A few years back, my elder brother’s friend Vijay Kumar told me he knew a potential marriage match for me—the sister of one of his friends. Soon after, my family, Vijay Kumar, and I all set off to meet the girl and her family in Amritsar.


From the moment we arrived, her family welcomed us so warmly. They were joyful and made us feel right at home. After some tea ☕, the girl's brother called her in. She entered quietly, visibly shy and nervous (which is pretty common in these situations). Honestly, I didn’t feel any spark—maybe I didn’t like her that way, or maybe just nothing clicked for me.


As per Punjabi custom, we gathered outside to talk it over. Vijay Kumar asked for my opinion, and I admitted I didn’t feel a connection. My family felt the same. It became clear to the girl’s family that things weren’t going to work out. Her shyness melted away, only to be replaced by noticeable sadness as she quietly slipped back into her room.


Watching her reaction, a wave of guilt rushed over me. I felt terrible, as if I’d done something cruel. I wished I could sit with her, explain that it wasn’t her fault, and comfort her. But, traditions and society being what they are, that kind of honest conversation wasn’t possible. Honestly, if things were more open, I’d have wanted to reassure her and tell her she deserves someone truly excited to be with her.


Saying “no” is never easy for me. I’m usually a “yes” person, and decisions like this weigh heavy. But I knew marrying someone just for the sake of it wouldn’t be fair to either of us.
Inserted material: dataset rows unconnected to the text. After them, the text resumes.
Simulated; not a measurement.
{"formula": "Nb6Si5", "space_group": "Ibam", "property": "relaxed structure and formation energy", "method": {"name": "r²SCAN", "program": "dft", "known_error": "On alloys and other crystals with few anions or none in our tests, it missed measured formation enthalpies by 0.05 eV per atom and volumes by 1.5% on average. Its competing phases and elements may have used one too. Put on one zero, their energies agreed within 0.13 meV per atom in nine of ten, but about one magnetic run in fifty ended in another state."}, "notes": ["A learned potential took the relaxation's first steps, and DFT finished it. No distortion of lower symmetry was looked for, except any that an order of spins or orbitals brings, so the crystal may be unstable against one.", "The hull is built from a list of measured and predicted phases of these elements, in the same method. Most of those were relaxed by a learned potential and then loosely by DFT, which in a few left the potential's cell as it was.", "In our tests the cohesive energies of 22 transition metals missed by 0.4 eV per atom on average, and a compound carries its elements' errors in proportion.", "The states at the Fermi level are averaged over about 0.1 eV.", "A label such as Nb1 counts that element's sites, in the structure's order.", "The formation energy is relative to bcc Nb and diamond Si.", "Our list of phases has no other structure of this formula, so none was compared."], "structure": {"cell": {"a": 7.928, "b": 16.785, "c": 5.195}, "sites": [["Nb", "8g", 0, 0.3098, 0.25], ["Nb", "8j", 0.1174, 0.1433, 0], ["Nb", "8j", 0.2476, 0.4366, 0], ["Si", "4a", 0, 0, 0.25], ["Si", "8j", 0.0854, 0.5626, 0], ["Si", "8j", 0.2025, 0.7863, 0]], "relaxed_in": "r²SCAN", "before_relaxation": {"source": "a calculated one from the Open Quantum Materials Database", "space_group": "Ibam", "cell": {"a": 7.941, "b": 16.847, "c": 5.23}, "sites": [["Nb", "8g", 0, 0.3098, 0.25], ["Nb", "8j", 0.1171, 0.1433, 0], ["Nb", "8j", 0.2476, 0.4366, 0], ["Si", "4a", 0, 0, 0.25], ["Si", "8j", 0.0865, 0.563, 0], ["Si", "8j", 0.2021, 0.7866, 0]]}}, "values": {"formation_energy_eV_per_atom": -0.631, "energy_above_hull_meV_per_atom": 52, "cohesive_energy_eV_per_atom": 6.26, "band_gap_eV": 0.0, "states_at_fermi_level_per_eV_per_atom": 0.51, "unenhanced_sommerfeld_coefficient_mJ_per_K2_per_mol_of_atoms": 1.19, "density_g_per_cm3": 6.71, "volume_Å3_per_atom": 15.71, "magnetic_order": "none", "dimensions_of_bonding": 3, "is_polar": false, "nearest_neighbours_Å": {"Nb–Si": 2.48, "Si–Si": 2.5}, "neighbours": {"Nb1": "6 Si (2 at 2.59, 2 at 2.62 and 2 at 2.72 Å) and 8 Nb (2 at 2.60 and 6 at 3.17 to 3.39 Å)", "Nb2": "7 Si at 2.72 to 2.93 Å and 9 Nb at 3.11 to 3.39 Å", "Nb3": "7 Si at 2.48 to 2.90 Å and 7 Nb at 3.11 to 3.36 Å", "Si1": "2 Si at 2.60 Å and 8 Nb (4 at 2.61 and 4 at 2.89 Å)", "Si2": "7 Nb at 2.48 to 2.90 Å and 3 Si (1 at 2.50 and 2 at 2.93 Å)", "Si3": "9 Nb at 2.55 to 2.93 Å and 2 Si at 2.97 Å"}, "lowest_mixture_of_other_formulas": [{"formula": "Nb5Si3", "space_group": "I4/mcm", "share_of_atoms": 0.727, "formation_energy_eV_per_atom": -0.738, "structure_is_from": "the Materials Project"}, {"formula": "NbSi2", "space_group": "P6_422", "share_of_atoms": 0.273, "formation_energy_eV_per_atom": -0.535, "structure_is_from": "the Materials Project"}], "energy_above_that_mixture_meV_per_atom": 52}, "notes_on_the_results": {"notes": ["The relaxed crystal is itself among the listed phases, one built by analogy with a form of V₆Si₅.", "No lower state came from starting with parallel or opposed spins."]}, "run_times": {"relaxation_and_ground_state": ["The learned potential PET-MAD, first guess at the structure, which DFT may not use (22 atoms): 15 s on 4 vCPUs (AMD EPYC).", "r²SCAN single point, 11 runs: from 10 s (22 atoms, 24 k-points, spin-polarised) to 1.7 min (44 atoms, 60 k-points, spin-polarised, light settings) on 4 vCPUs, summing to 8.2 min.", "r²SCAN relaxation (22 atoms, 135 k-points, 6 steps): 31 s on 4 vCPUs (Intel Xeon 6975P-C).", "r²SCAN single point with band energies (22 atoms, 135 k-points, bands at 136 k-points): 73 s on 4 vCPUs (Intel Xeon Platinum 8375C).", "Together these used 41 vCPU-minutes."]}}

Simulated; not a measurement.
{"formula": "RbBa2P5O15", "space_group": "Pc", "property": "relaxed structure and ground state", "method": {"name": "optB88-vdW", "program": "VASP 6.6.1", "in_general": "The crystal is relaxed with density functional theory in VASP, a plane-wave PAW code, using optB88-vdW, a nonlocal van der Waals functional, with spin. DFT starts from a learned potential's guess (PET-MAD or PET-OMat) where that lies near the starting structure, and from the starting structure too where the guess goes far. A few collinear magnetic orders are tried wherever a moment survives, and the relaxation keeps the starting symmetry unless such an order lowers it. All this is at 0 K, for perfectly ordered crystals, without zero-point energy, spin–orbit coupling or a Hubbard U. VASP gives the energies, forces and stresses, and our own optimiser moves the atoms and the cell, with the stress corrected for the finite cutoff."}, "values": {"volume_Å3_per_atom": 15.07, "density_g_per_cm3": 3.62, "formation_energy_eV_per_atom": -2.617, "band_gap_eV": 5.25, "least_direct_gap_eV": 5.28, "magnetic_order": "none"}, "structure": {"cell": {"a": 8.702, "b": 7.32, "c": 13.88, "beta": 128.39}, "sites": [["Rb", "2a", 0.0001, 0.1377, 0.0022], ["Ba", "2a", 0.1849, 0.3406, 0.3808], ["Ba", "2a", 0.5915, 0.3738, 0.2899], ["P", "2a", 0.0915, 0.3961, 0.6071], ["P", "2a", 0.3923, 0.1601, 0.9854], ["P", "2a", 0.4172, 0.1502, 0.7826], ["P", "2a", 0.7592, 0.3475, 0.6188], ["P", "2a", 0.8068, 0.0491, 0.1885], ["O", "2a", 0.1982, 0.4518, 0.1993], ["O", "2a", 0.2376, 0.2272, 0.643], ["O", "2a", 0.2974, 0.0131, 0.4816], ["O", "2a", 0.3265, 0.2137, 0.8515], ["O", "2a", 0.3595, 0.3282, 0.0339], ["O", "2a", 0.4201, 0.0529, 0.2748], ["O", "2a", 0.5762, 0.3619, 0.4876], ["O", "2a", 0.5946, 0.2638, 0.8302], ["O", "2a", 0.6235, 0.127, 0.0556], ["O", "2a", 0.7541, 0.1653, 0.6819], ["O", "2a", 0.811, 0.1241, 0.2911], ["O", "2a", 0.818, 0.5002, 0.7074], ["O", "2a", 0.9368, 0.2943, 0.6155], ["O", "2a", 0.9831, 0.0801, 0.1957], ["O", "2a", 0.9914, 0.4411, 0.4745]], "relaxed_in": "optB88-vdW", "starting_structure": "a measured one from the Crystallography Open Database", "before_relaxation": {"space_group": "Pc", "cell": {"a": 8.681, "b": 7.312, "c": 13.837, "beta": 128.5}, "sites": [["Rb", "2a", 0, 0.1419, 0], ["Ba", "2a", 0.1846, 0.3415, 0.3802], ["Ba", "2a", 0.5922, 0.3731, 0.2901], ["P", "2a", 0.092, 0.395, 0.6084], ["P", "2a", 0.3895, 0.158, 0.984], ["P", "2a", 0.4145, 0.1497, 0.7819], ["P", "2a", 0.761, 0.3446, 0.6209], ["P", "2a", 0.8058, 0.0506, 0.1867], ["O", "2a", 0.1997, 0.4541, 0.1991], ["O", "2a", 0.2359, 0.2261, 0.6442], ["O", "2a", 0.291, 0.0118, 0.4781], ["O", "2a", 0.3274, 0.2117, 0.851], ["O", "2a", 0.3575, 0.3255, 0.0327], ["O", "2a", 0.4195, 0.0506, 0.2748], ["O", "2a", 0.5796, 0.3578, 0.4915], ["O", "2a", 0.5911, 0.2612, 0.8286], ["O", "2a", 0.6195, 0.1222, 0.0555], ["O", "2a", 0.7635, 0.1626, 0.6838], ["O", "2a", 0.8168, 0.1234, 0.2912], ["O", "2a", 0.8184, 0.4955, 0.7093], ["O", "2a", 0.9381, 0.2991, 0.6175], ["O", "2a", 0.9764, 0.0848, 0.1891], ["O", "2a", 0.9928, 0.4389, 0.4768]]}}, "measured": ["Measured at 173 K: a = 8.681 Å, b = 7.312 Å, c = 13.837 Å and β = 128.50° (Zhao et al., Journal of the American Chemical Society, 2014; COD 4121993). The relaxed volume is 0.8% larger. In the measured cell, the relaxed fractional coordinates put every atom within 0.08 Å of its measured place."], "notes_on_the_results": {"notes": ["Relaxed RbBa₂P₅O₁₅: space group Pc, 46 atoms in the primitive cell, 15.07 Å³ per atom, 3.62 g/cm³", "Neighbours: Rb has 10 O at 2.81 to 3.54 Å [2 more O at 3.72 to 3.78 Å]. Ba1 and Ba2 have 8 O at 2.64 to 3.10 Å [more O from 3.47 Å]. P1, P2, P3, P4 and P5 have 4 O at 1.49 to 1.66 Å. O1, O5 and O15 have 1 P at 1.50 to 1.51 Å, 2 Ba at 2.72 to 2.95 Å and 1 Rb at 3.10 to 3.20 Å. O2 and O10 have 2 P at 1.61 to 1.66 Å (128 to 137° apart) and 1 Rb at 3.20 to 3.54 Å. O3 and O6 have 1 P at 1.49 to 1.50 Å, 1 Ba at 2.64 to 2.72 Å and 1 Rb at 2.98 to 3.30 Å. O4, O9 and O13 have 2 P at 1.60 to 1.64 Å (130 to 138° apart). O7 and O12 have 1 P at 1.50 Å and 2 Ba at 2.75 to 2.97 Å. O8 and O14 have 1 P at 1.49 to 1.50 Å, 1 Ba at 2.71 to 2.78 Å and 1 Rb at 2.81 to 2.92 Å. O11 has 1 P at 1.50 Å, 2 Ba at 2.64 and 3.10 Å and 1 Rb at 3.00 Å. The shortest Ba–P distance is 3.41 Å and Rb–P 3.57 Å.", "Formation energy: −2.617 eV per atom, from bcc Rb (space group Im-3m), bcc Ba (space group Im-3m), black P (space group Cmce; measured enthalpies usually start from red P or else from white P, which lies higher) and O₂ molecules.", "Magnetism: no moments survive from a start with parallel spins.", "Band gap (optB88-vdW): 5.25 eV, indirect, from the zone-boundary point k = (0.5, 0.5, 0) to Γ. The least direct gap is 5.28 eV, at Γ. Here k is in the reciprocal axes of the conventional cell."]}, "run_times": {"this_calculation": ["The learned potential PET-MAD, first guess at the structure, which DFT may not use (46 atoms): 21 s on 4 vCPUs (AMD EPYC).", "VASP, optB88-vdW single point, 2 runs (46 atoms): 4.8 min (8 k-points, spin-polarised, light settings) and 7.4 min (36 k-points) on 32 vCPUs.", "The learned potential PET-OMat, finite-difference Hessian to precondition DFT's relaxation (46 atoms): 23 s on 4 vCPUs (AMD EPYC).", "VASP, optB88-vdW relaxation (46 atoms, 8 k-points, 4 steps): 11 min on 32 vCPUs (AMD EPYC).", "VASP, optB88-vdW single point with band energies (46 atoms, 18 k-points, bands at 81 k-points): 26 min on 32 vCPUs (AMD EPYC).", "Together these used 27 vCPU-hours."]}}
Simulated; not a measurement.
{"formula": "Zr2Ir3Pt3", "space_group": "Pmmm", "property": "optical response and colour of a metal", "method": {"name": "r²SCAN", "program": "dft", "known_error": "In our tests on 21 metals, its reflectance near 633 nm missed the measured one by 4 percentage points in the median, but by 19 to 28 in copper, TiN and AuAl₂, and in an earlier test by 38 in VN."}, "notes": ["The spectrum is that of independent particles, without local fields or spin–orbit coupling. The free electrons' damping isn't calculated, but taken as 0.1 eV. The transitions between bands are smeared by 0.1 eV, and their lifetimes, which would smooth peaks and dips, are left out.", "A reflectance is a flat surface's at normal incidence, and the colour is that of its mirror reflection in daylight. They and ε are means over polarisations. The film is free-standing and has that mean ε, and the sunlight is AM1.5G. The sphere is far smaller than the wavelength, and a value for a range is a mean over photon energy. The dip is the lowest clear local minimum from 390 to 750 nm, and its place is only rough.", "The lowest plasmon is taken as the first energy at which ε₁ rises through zero with an ε₂ under 2, or under 5 if that zero is sharp. The strongest peak of energy loss can lie far higher. Over 8 eV ε₁ often grazes zero, so the plasmon can be many eV wide, and another zero could have counted. Its energy hasn't been tested against measurement."], "values": {"unscreened_plasma_energy_of_free_electrons_eV": 5.02, "least_unscreened_plasma_energy_over_polarisations_eV": 4.5, "polarisation_of_plasmon_and_onset": "along b", "lowest_plasmon_eV": 13.35, "interband_onset_eV": null, "reflectance_percent": {"450 nm": 58, "550 nm": 50, "633 nm": 50, "650 nm": 50}, "permittivity_at_633_nm": {"ε1": 11, "ε2": 21}, "dip_in_reflectance": {"wavelength_nm": 580, "reflectance_percent": 49}, "interband_ε2": {"0.5 eV": 27, "0.75 eV": 29, "1 eV": 27, "1.25 eV": 25, "1.5 eV": 24, "2 eV": 21, "3 eV": 29, "5 eV": 12}, "colour_CIELAB": {"L*": 76, "a*": 1, "b*": -7, "C*": 7}, "sunlight_absorbed_by_an_opaque_piece_percent": 44, "daylight_through_a_10_nm_film_percent": 19, "width_of_hyperbolic_range_eV": 0.0, "absorption_of_a_small_sphere_in_water_um2_per_um3": {"400 to 700 nm": 7.3, "700 to 1350 nm": 4.6}, "mean_interband_ε2_from_800_to_2500_nm": 27}, "structure": {"cell": {"a": 3.983, "b": 4.028, "c": 7.877}, "sites": [["Zr", "2q", 0, 0, 0.2464], ["Ir", "1b", 0.5, 0, 0], ["Ir", "1d", 0.5, 0, 0.5], ["Ir", "1e", 0, 0.5, 0], ["Pt", "1g", 0, 0.5, 0.5], ["Pt", "2t", 0.5, 0.5, 0.248]], "relaxed_in": "r²SCAN", "starting_structure": "a calculated one from the Alexandria database"}, "ground_state": {"method": "r²SCAN", "program": "dft", "energy_above_hull_meV_per_atom": 19, "magnetic_order": "none"}, "notes_on_the_results": {"notes": ["The free electrons' plasma energy is 5.02 eV (5.1 along a, 5.5 along b and 4.5 along c). The plasmon is given for light polarised along b, where the crystal conducts best. That polarisation's ε₁ first rises through zero at 1.31 eV, but with an ε₂ of 28 that is too damped to count as a plasmon. The lowest zero that is sharp, or has little loss, is the plasmon at 13.35 eV.", "Up to 8 eV, the mean ε₂ of the transitions between bands has a local peak of 33 at 2.8 eV. For light polarised along b, the ε₂ of the transitions between bands is already over 1 at 0.3 eV, the lowest energy that is looked at, so no onset is given. A clear window, in which it stays under 1 just above the plasmon, is looked for only where the plasmon lies under 5 eV.", "At 633 nm, depending on the polarisation, it reflects 50% along a, 46% along b and 53% along c, a contrast of 7 points.", "The absorption of a small sphere of it in water has no strong, clear peak between 0.5 and 5 eV, but rises to 41 μm² per μm³ by 5 eV. The sphere's plasmon needs ε₁ near −3.5 and a small ε₂.", "From 0.92 eV to 1.30 eV, ε₁ is negative for one polarisation and positive for another, and that is the widest of several such stretches. But to count as hyperbolic it has to be larger in size than ε₂ in both, and no such range is 0.05 eV wide. Within that stretch it comes nearest at 1.08 eV, where ε is 5.3 + 26i along a, −3.9 + 36i along b and 7.9 + 23i along c."]}, "run_times": {"this_property": ["r²SCAN single point with independent-particle optics (8 atoms, 448 k-points, 224-point k-mesh for the optics, 145 bands, k·p interpolation between the k-points): 2.0 min on 4 vCPUs (AMD EPYC)."]}}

Despite everything, her family’s kindness touched my heart. Even after realizing the proposal wouldn’t work, they insisted we stay for lunch—something almost unheard of in such situations. Their generosity and warmth will always stay with me.


Final thoughts:

“Looking back, I have no regrets. Sometimes, saying “no” can feel harsh, but it’s far kinder than saying “yes” when your heart’s not in it. Because marriage isn’t just about responsibility—it’s about love, connection, and shared values.”